The histogram above shows that the data is not normally distributed, therefore a the Welch's t-test is not an appropriate test of the two samples.

The Mann Whitney U-test can be used to test non-normalaly distributed sets like these.

PS 3.3 Mann-Whitney U-Test¶

In [34]:

import scipy
import scipy.stats


def mann_whitney_plus_means(turnstile_weather):
    '''
    This function consumes the turnstile_weather dataframe containing
    our final turnstile weather data. 
    dataframe.
    
    This function returns:
        1) the mean of entries with rain
        2) the mean of entries without rain
        3) the Mann-Whitney U-statistic and p-value comparing the number of entries
           with rain and the number of entries without rain
    '''
    with_rain = turnstile_weather['ENTRIESn_hourly'][turnstile_weather['rain']==1]
    without_rain = turnstile_weather['ENTRIESn_hourly'][turnstile_weather['rain']==0]
    with_rain_mean = np.mean(with_rain)
    without_rain_mean = np.mean(without_rain)
    U,p = scipy.stats.mannwhitneyu(with_rain, without_rain)
    return with_rain_mean, without_rain_mean, U, p # leave this line for the grader

print 'Test Results:'
print mann_whitney_plus_means(weather_data)

Test Results:
(2028.1960354720918, 1845.5394386644084, 153635120.5, 2.7410695712437496e-06)

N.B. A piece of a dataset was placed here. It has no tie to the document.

With r2SCAN meta-GGA, we obtain for Ga2 Se1 Si1 (Aem2, #39) an atomic volume of 23.2 Å^3/atom. Calculations on As4 B1 Ga4 P1 (Imm2, #44) with HSE06 hybrid DFT yield a theoretical lowest direct band-gap energy E<sub>dir</sub> of 0.963 eV. Calculations on Ga2 Ge1 Mg1 N4 (Pmm2, #25) with r2SCAN meta-GGA yield a total-energy difference E − E(ordered I-42m) of 62.06 meV atom⁻¹. Calculations on Ge1 O5 Sc2 (C2/c, #15) (uniaxial strain ε = +2% along [010]) with HSE06 hybrid DFT yield a theoretical electronic band gap of 6.09 eV. With HSE06 hybrid DFT, we obtain for As5 Ga5 In2 Sb2 (R3m, #160) (at 2 GPa) a theoretical lowest direct band-gap energy E<sub>dir</sub> of 0.315 eV. Calculations on ordered Hf<sub>0.5</sub>Zr<sub>0.5</sub>Mo<sub>2</sub>O<sub>8</sub> (C2, #5) with PET-OMAD-S (machine-learned potential) yield an atomic volume of 12.8 Å^3/atom. With PET-OMat-S (machine-learned potential), we obtain for orthorhombic tridymite (SiO<sub>2</sub>) (C222<sub>1</sub>, #20) an atomic volume of 15.6 Å^3/atom. In experiments on it, the volume is 15.08 Å³/atom (diffraction). With HSE06 hybrid DFT, we obtain for Mn1 Se4 Te1 Zn4 (I-4, #82) an atomic volume of 24.8 Å^3/atom. Calculations on TlPbGeO3F (P-6m2) (at 5 GPa) with DFT-LDA yield a theoretical electronic band gap of 1.68 eV. With SevenNet-l3i5 (machine-learned potential), we obtain for C1 Ge2 Mn2 Zr2 (I4/mmm, #139) an atomic volume of 15.0 Å^3/atom. Calculations on Cs1 F6 Ge1 Na1 (P312, #149) with r2SCAN meta-GGA yield a CBM effective mass of 0.63 mₑ. Calculations on Pb2ZnWO6 (Fm-3m) with WC (remark: doubtful: it includes the strain energy of another functional's geometry) yield a ΔE<sub>f</sub> of -1.63 eV/atom. With r2SCAN meta-GGA, we obtain for intermetallic Mg<sub>2</sub>Ni<sub>2</sub>Ga<sub>3</sub> (C2/m, #12) (same cell size and shape as Mg<sub>2</sub>Ir<sub>2</sub>Ga<sub>3</sub>) an average nearest-neighbor distance of 2.536 Å and a mean Ni-site bond distance (CN = 10) of 2.677 Å. Calculations on intermetallic Sc<sub>4</sub>ZrAg (P4/mmm, #123) with r2SCAN+SOC yield a near-Fermi-level density of states (DOS, window half-width ≈ 0.2 eV) of 1.390 states/eV per atom. With ωB97X, we obtain for C1 Cd1 N2 (R-3m, #166) (-2.4% (0001) biaxial strain, out-of-plane dimension fixed) a theoretical lowest direct band-gap energy E<sub>dir</sub> of 8.561 eV. With MACE-MPA-0 (machine-learned potential), we obtain for K2Mg2SbBi (P4mm) an atomic volume of 33.7 Å^3/atom. With B3LYP, we obtain for F6 In1 Sb1 (C2/m, #12) (remark: doubtful: the cell may not be fully relaxed) a theoretical lowest direct band-gap energy E<sub>dir</sub> of 5.226 eV. With r2SCAN+D3(BJ), we obtain for C<sub>14</sub>H<sub>18</sub>Br<sub>2</sub>N<sub>2</sub>Pd (P-1, #2) (at 4 GPa) a unit cell dimension a of 6.678 Å, a b-axis length of 7.480 Å, a lattice parameter c of 7.742 Å, a crystal density of 2.566 g/cc, an average nearest-neighbor distance of 1.226 Å and a minimum first-shell distance around C of 1.079 Å. In experiments on C14H18Br2N2Pd (P-1), a = 7.746, b = 7.879, c = 7.913 Å (single crystal, 100 K, single-crystal X-ray diffraction, on the paper's own axes). Calculations on intermetallic Rh<sub>7</sub>Ni<sub>2</sub> (P-31m, #162) with GGA-PBEsol yield a single-crystal elastic constant C13 of 153.2 GPa, a single-crystal elastic constant C33 of 507.7 GPa, a single-crystal elastic constant C44 of 130.4 GPa, a largest local spin magnetic moment μ<sub>spin</sub> of 0.097 Bohr magnetons, a Poisson's ratio (Voigt–Reuss–Hill average) of 0.278 and a longitudinal sound velocity v<sub>l</sub> (polycrystalline) of 6.267 km/s. Calculations on intermetallic EuNi<sub>2</sub>Ga (P6<sub>3</sub>/mmc, #194) with GGA-PBEsol yield a single-crystal elastic constant C13 of 28.66 GPa, a single-crystal elastic constant C33 of 91.97 GPa, a single-crystal elastic constant C44 of 22.46 GPa, a largest local spin magnetic moment μ<sub>spin</sub> of 6.644 Bohr magnetons, a Poisson's ratio (Voigt–Reuss–Hill average) of 0.284 and a longitudinal sound velocity v<sub>l</sub> (polycrystalline) of 3.890 km/s. With GGA-PBEsol, we obtain for strontium gallium arsenide (SrGa<sub>2</sub>As<sub>2</sub>) (P6<sub>3</sub>/mmc, #194) (same cell size and shape as SrGa<sub>2</sub>P<sub>2</sub>) a single-crystal elastic constant C33 of 134.5 GPa, a single-crystal elastic constant C44 of 44.74 GPa, a Poisson's ratio (Voigt–Reuss–Hill average) of 0.281, a longitudinal sound velocity v<sub>l</sub> (polycrystalline) of 5.010 km/s, a S-wave velocity of the polycrystalline material of 2.766 km/s and a Debye temperature from elastic constants of 328.0 K. Calculations on InAl3N4 (Pm) (+2% biaxial strain in the (001) plane) with r2SCAN meta-GGA yield a strain energy per atom of 10.32 meV atom⁻¹ and a mean in-plane normal stress in the tension-positive convention of 7.091 GPa. With SCAN, we obtain for As1 C2 Ga1 Mn4 (P-6m2, #187) (at 1.5 GPa) a near-Fermi-level density of states (DOS, window half-width ≈ 0.2 eV) of 0.419 states/eV per atom, an electron spin polarization in an energy window around E<sub>F</sub> of -29.91 % and a largest local spin magnetic moment μ<sub>spin</sub> of 2.412 Bohr magnetons. Calculations on Al1 As1 In4 N4 (R3m, #160) (uniaxial strain ε = +2.4% along [0001]) with SG4 yield an atomic volume of 16.4 Å^3/atom.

PS 3.4 Ridership on Rainy vs. Nonrainy Days¶

The Mann Whitney U-Test shows that the distributions are statistically different because of the really low value of the p-statistic in it's result of 2.74 x 10^-6 or 0.00000274. Since this is below the 95% CI p-value of 0.05 we can assume that there is a difference between subway ridership on rainy and non-rainy days.

PS 3.5 Linear Regression¶

In [35]:

import statsmodels.api as sm


def linear_regression(features, values):
    """
    Performs linear regression given a data set with an arbitrary number of features.
    """
    features = sm.add_constant(features)
    model = sm.OLS(values,features)
    results = model.fit()
    intercept = results.params[0]
    params = results.params[1:]

    return intercept, params

def predictions(dataframe):
    '''
    The NYC turnstile data is stored in a pandas dataframe called weather_turnstile.
    Using the information stored in the dataframe.  This function predicts the ridership of
    the NYC subway using linear regression with gradient descent.
    '''

    dataframe['day_of_week'] = pd.to_datetime(dataframe['DATEn'])
    dataframe['day_of_week'] = dataframe['day_of_week'].dt.dayofweek

    features = dataframe[['rain','day_of_week','hour']]
    
    dummy_units = pd.get_dummies(dataframe['UNIT'], prefix='unit')
    features = features.join(dummy_units)

    # Values
    values = dataframe['ENTRIESn_hourly']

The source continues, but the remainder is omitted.